• [Work item]
Write out all the data again, exactly as shown.

• [Material provided]
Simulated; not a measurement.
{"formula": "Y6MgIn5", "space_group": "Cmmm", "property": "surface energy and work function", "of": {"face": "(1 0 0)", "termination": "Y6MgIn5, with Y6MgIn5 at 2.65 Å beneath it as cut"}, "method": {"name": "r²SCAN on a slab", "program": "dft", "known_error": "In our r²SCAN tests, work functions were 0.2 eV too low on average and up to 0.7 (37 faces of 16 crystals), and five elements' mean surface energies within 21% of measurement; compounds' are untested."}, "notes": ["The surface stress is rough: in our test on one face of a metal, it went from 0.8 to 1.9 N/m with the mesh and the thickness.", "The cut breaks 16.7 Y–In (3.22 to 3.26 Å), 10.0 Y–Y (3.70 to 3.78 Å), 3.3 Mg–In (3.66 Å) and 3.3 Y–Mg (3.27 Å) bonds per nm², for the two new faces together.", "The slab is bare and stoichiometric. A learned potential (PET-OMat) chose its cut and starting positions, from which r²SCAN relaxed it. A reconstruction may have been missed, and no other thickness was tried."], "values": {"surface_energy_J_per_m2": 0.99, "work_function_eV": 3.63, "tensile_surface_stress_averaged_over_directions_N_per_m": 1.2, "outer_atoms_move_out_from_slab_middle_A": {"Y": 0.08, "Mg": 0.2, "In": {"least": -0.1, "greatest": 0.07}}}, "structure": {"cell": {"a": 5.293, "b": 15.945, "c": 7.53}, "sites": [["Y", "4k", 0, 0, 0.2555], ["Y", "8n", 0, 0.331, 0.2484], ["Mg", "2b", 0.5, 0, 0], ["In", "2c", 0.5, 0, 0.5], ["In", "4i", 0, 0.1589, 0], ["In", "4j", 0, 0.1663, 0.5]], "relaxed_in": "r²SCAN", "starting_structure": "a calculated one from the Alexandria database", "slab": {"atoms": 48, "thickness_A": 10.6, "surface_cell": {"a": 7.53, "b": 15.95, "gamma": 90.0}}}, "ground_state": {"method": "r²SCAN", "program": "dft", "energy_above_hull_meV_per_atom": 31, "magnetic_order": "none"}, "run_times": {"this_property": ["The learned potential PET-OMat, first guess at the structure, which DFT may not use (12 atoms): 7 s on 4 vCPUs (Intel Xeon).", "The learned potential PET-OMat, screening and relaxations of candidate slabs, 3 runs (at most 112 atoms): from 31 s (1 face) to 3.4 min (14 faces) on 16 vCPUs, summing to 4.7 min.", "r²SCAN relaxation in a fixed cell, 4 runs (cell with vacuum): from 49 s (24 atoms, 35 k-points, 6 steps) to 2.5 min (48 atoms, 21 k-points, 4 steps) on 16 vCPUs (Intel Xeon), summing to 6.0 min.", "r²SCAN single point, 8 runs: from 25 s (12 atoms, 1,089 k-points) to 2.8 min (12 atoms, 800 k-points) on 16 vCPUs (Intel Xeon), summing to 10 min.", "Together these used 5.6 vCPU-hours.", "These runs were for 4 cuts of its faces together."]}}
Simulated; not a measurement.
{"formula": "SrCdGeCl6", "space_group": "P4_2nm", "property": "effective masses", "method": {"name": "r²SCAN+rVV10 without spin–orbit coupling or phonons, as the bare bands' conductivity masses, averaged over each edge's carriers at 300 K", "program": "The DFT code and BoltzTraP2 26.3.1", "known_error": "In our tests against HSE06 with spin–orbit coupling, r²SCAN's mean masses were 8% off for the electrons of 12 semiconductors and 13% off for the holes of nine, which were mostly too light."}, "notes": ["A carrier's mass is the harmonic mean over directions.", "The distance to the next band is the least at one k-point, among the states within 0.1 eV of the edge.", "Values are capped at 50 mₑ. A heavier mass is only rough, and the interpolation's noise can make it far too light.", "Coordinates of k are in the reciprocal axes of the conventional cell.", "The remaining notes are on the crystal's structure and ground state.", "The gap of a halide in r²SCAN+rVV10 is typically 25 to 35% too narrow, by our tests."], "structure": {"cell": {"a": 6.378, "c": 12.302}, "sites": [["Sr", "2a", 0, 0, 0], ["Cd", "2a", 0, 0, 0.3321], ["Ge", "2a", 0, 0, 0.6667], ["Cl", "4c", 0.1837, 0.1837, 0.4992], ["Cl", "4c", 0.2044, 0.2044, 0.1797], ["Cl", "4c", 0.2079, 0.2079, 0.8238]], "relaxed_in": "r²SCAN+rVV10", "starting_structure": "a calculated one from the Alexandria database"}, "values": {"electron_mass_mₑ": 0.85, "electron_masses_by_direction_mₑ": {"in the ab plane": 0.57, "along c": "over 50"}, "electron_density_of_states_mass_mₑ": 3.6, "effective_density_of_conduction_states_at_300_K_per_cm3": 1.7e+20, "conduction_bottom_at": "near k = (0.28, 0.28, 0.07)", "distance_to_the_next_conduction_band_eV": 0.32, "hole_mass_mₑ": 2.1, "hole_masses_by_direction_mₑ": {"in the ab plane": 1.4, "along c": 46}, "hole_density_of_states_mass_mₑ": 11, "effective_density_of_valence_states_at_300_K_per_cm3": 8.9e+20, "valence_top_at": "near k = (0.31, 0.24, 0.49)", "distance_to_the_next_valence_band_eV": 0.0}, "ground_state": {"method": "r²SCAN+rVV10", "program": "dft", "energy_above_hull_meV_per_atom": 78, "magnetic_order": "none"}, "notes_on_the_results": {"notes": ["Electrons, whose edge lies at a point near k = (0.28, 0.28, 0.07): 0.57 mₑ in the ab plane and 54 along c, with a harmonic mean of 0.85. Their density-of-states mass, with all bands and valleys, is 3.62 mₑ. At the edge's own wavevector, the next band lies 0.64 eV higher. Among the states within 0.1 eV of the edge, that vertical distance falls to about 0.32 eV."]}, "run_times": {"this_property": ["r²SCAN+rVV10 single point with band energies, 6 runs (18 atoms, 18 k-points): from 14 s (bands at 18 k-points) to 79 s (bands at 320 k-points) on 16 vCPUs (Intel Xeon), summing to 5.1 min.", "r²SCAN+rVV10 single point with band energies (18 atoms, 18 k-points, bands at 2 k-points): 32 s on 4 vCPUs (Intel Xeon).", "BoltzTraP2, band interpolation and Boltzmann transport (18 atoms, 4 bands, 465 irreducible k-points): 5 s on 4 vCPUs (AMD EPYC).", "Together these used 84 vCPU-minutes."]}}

• [Reply to the task]
Simulated; not a measurement.
{"formula": "Y6MgIn5", "space_group": "Cmmm", "property": "surface energy and work function", "of": {"face": "(1 0 0)", "termination": "Y6MgIn5, with Y6MgIn5 at 2.65 Å beneath it as cut"}, "method": {"name": "r²SCAN on a slab", "program": "dft", "known_error": "In our r²SCAN tests, work functions were 0.2 eV too low on average and up to 0.7 (37 faces of 16 crystals), and five elements' mean surface energies within 21% of measurement; compounds' are untested."}, "notes": ["The surface stress is rough: in our test on one face of a metal, it went from 0.8 to 1.9 N/m with the mesh and the thickness.", "The cut breaks 16.7 Y–In (3.22 to 3.26 Å), 10.0 Y–Y (3.70 to 3.78 Å), 3.3 Mg–In (3.66 Å) and 3.3 Y–Mg (3.27 Å) bonds per nm², for the two new faces together.", "The slab is bare and stoichiometric. A learned potential (PET-OMat) chose its cut and starting positions, from which r²SCAN relaxed it. A reconstruction may have been missed, and no other thickness was tried."], "values": {"surface_energy_J_per_m2": 0.99, "work_function_eV": 3.63, "tensile_surface_stress_averaged_over_directions_N_per_m": 1.2, "outer_atoms_move_out_from_slab_middle_A": {"Y": 0.08, "Mg": 0.2, "In": {"least": -0.1, "greatest": 0.07}}}, "structure": {"cell": {"a": 5.293, "b": 15.945, "c": 7.53}, "sites": [["Y", "4k", 0, 0, 0.2555], ["Y", "8n", 0, 0.331, 0.2484], ["Mg", "2b", 0.5, 0, 0], ["In", "2c", 0.5, 0, 0.5], ["In", "4i", 0, 0.1589, 0], ["In", "4j", 0, 0.1663, 0.5]], "relaxed_in": "r²SCAN", "starting_structure": "a calculated one from the Alexandria database", "slab": {"atoms": 48, "thickness_A": 10.6, "surface_cell": {"a": 7.53, "b": 15.95, "gamma": 90.0}}}, "ground_state": {"method": "r²SCAN", "program": "dft", "energy_above_hull_meV_per_atom": 31, "magnetic_order": "none"}, "run_times": {"this_property": ["The learned potential PET-OMat, first guess at the structure, which DFT may not use (12 atoms): 7 s on 4 vCPUs (Intel Xeon).", "The learned potential PET-OMat, screening and relaxations of candidate slabs, 3 runs (at most 112 atoms): from 31 s (1 face) to 3.4 min (14 faces) on 16 vCPUs, summing to 4.7 min.", "r²SCAN relaxation in a fixed cell, 4 runs (cell with vacuum): from 49 s (24 atoms, 35 k-points, 6 steps) to 2.5 min (48 atoms, 21 k-points, 4 steps) on 16 vCPUs (Intel Xeon), summing to 6.0 min.", "r²SCAN single point, 8 runs: from 25 s (12 atoms, 1,089 k-points) to 2.8 min (12 atoms, 800 k-points) on 16 vCPUs (Intel Xeon), summing to 10 min.", "Together these used 5.6 vCPU-hours.", "These runs were for 4 cuts of its faces together."]}}
Simulated; not a measurement.
{"formula": "SrCdGeCl6", "space_group": "P4_2nm", "property": "effective masses", "method": {"name": "r²SCAN+rVV10 without spin–orbit coupling or phonons, as the bare bands' conductivity masses, averaged over each edge's carriers at 300 K", "program": "The DFT code and BoltzTraP2 26.3.1", "known_error": "In our tests against HSE06 with spin–orbit coupling, r²SCAN's mean masses were 8% off for the electrons of 12 semiconductors and 13% off for the holes of nine, which were mostly too light."}, "notes": ["A carrier's mass is the harmonic mean over directions.", "The distance to the next band is the least at one k-point, among the states within 0.1 eV of the edge.", "Values are capped at 50 mₑ. A heavier mass is only rough, and the interpolation's noise can make it far too light.", "Coordinates of k are in the reciprocal axes of the conventional cell.", "The remaining notes are on the crystal's structure and ground state.", "The gap of a halide in r²SCAN+rVV10 is typically 25 to 35% too narrow, by our tests."], "structure": {"cell": {"a": 6.378, "c": 12.302}, "sites": [["Sr", "2a", 0, 0, 0], ["Cd", "2a", 0, 0, 0.3321], ["Ge", "2a", 0, 0, 0.6667], ["Cl", "4c", 0.1837, 0.1837, 0.4992], ["Cl", "4c", 0.2044, 0.2044, 0.1797], ["Cl", "4c", 0.2079, 0.2079, 0.8238]], "relaxed_in": "r²SCAN+rVV10", "starting_structure": "a calculated one from the Alexandria database"}, "values": {"electron_mass_mₑ": 0.85, "electron_masses_by_direction_mₑ": {"in the ab plane": 0.57, "along c": "over 50"}, "electron_density_of_states_mass_mₑ": 3.6, "effective_density_of_conduction_states_at_300_K_per_cm3": 1.7e+20, "conduction_bottom_at": "near k = (0.28, 0.28, 0.07)", "distance_to_the_next_conduction_band_eV": 0.32, "hole_mass_mₑ": 2.1, "hole_masses_by_direction_mₑ": {"in the ab plane": 1.4, "along c": 46}, "hole_density_of_states_mass_mₑ": 11, "effective_density_of_valence_states_at_300_K_per_cm3": 8.9e+20, "valence_top_at": "near k = (0.31, 0.24, 0.49)", "distance_to_the_next_valence_band_eV": 0.0}, "ground_state": {"method": "r²SCAN+rVV10", "program": "dft", "energy_above_hull_meV_per_atom": 78, "magnetic_order": "none"}, "notes_on_the_results": {"notes": ["Electrons, whose edge lies at a point near k = (0.28, 0.28, 0.07): 0.57 mₑ in the ab plane and 54 along c, with a harmonic mean of 0.85. Their density-of-states mass, with all bands and valleys, is 3.62 mₑ. At the edge's own wavevector, the next band lies 0.64 eV higher. Among the states within 0.1 eV of the edge, that vertical distance falls to about 0.32 eV."]}, "run_times": {"this_property": ["r²SCAN+rVV10 single point with band energies, 6 runs (18 atoms, 18 k-points): from 14 s (bands at 18 k-points) to 79 s (bands at 320 k-points) on 16 vCPUs (Intel Xeon), summing to 5.1 min.", "r²SCAN+rVV10 single point with band energies (18 atoms, 18 k-points, bands at 2 k-points): 32 s on 4 vCPUs (Intel Xeon).", "BoltzTraP2, band interpolation and Boltzmann transport (18 atoms, 4 bands, 465 irreducible k-points): 5 s on 4 vCPUs (AMD EPYC).", "Together these used 84 vCPU-minutes."]}}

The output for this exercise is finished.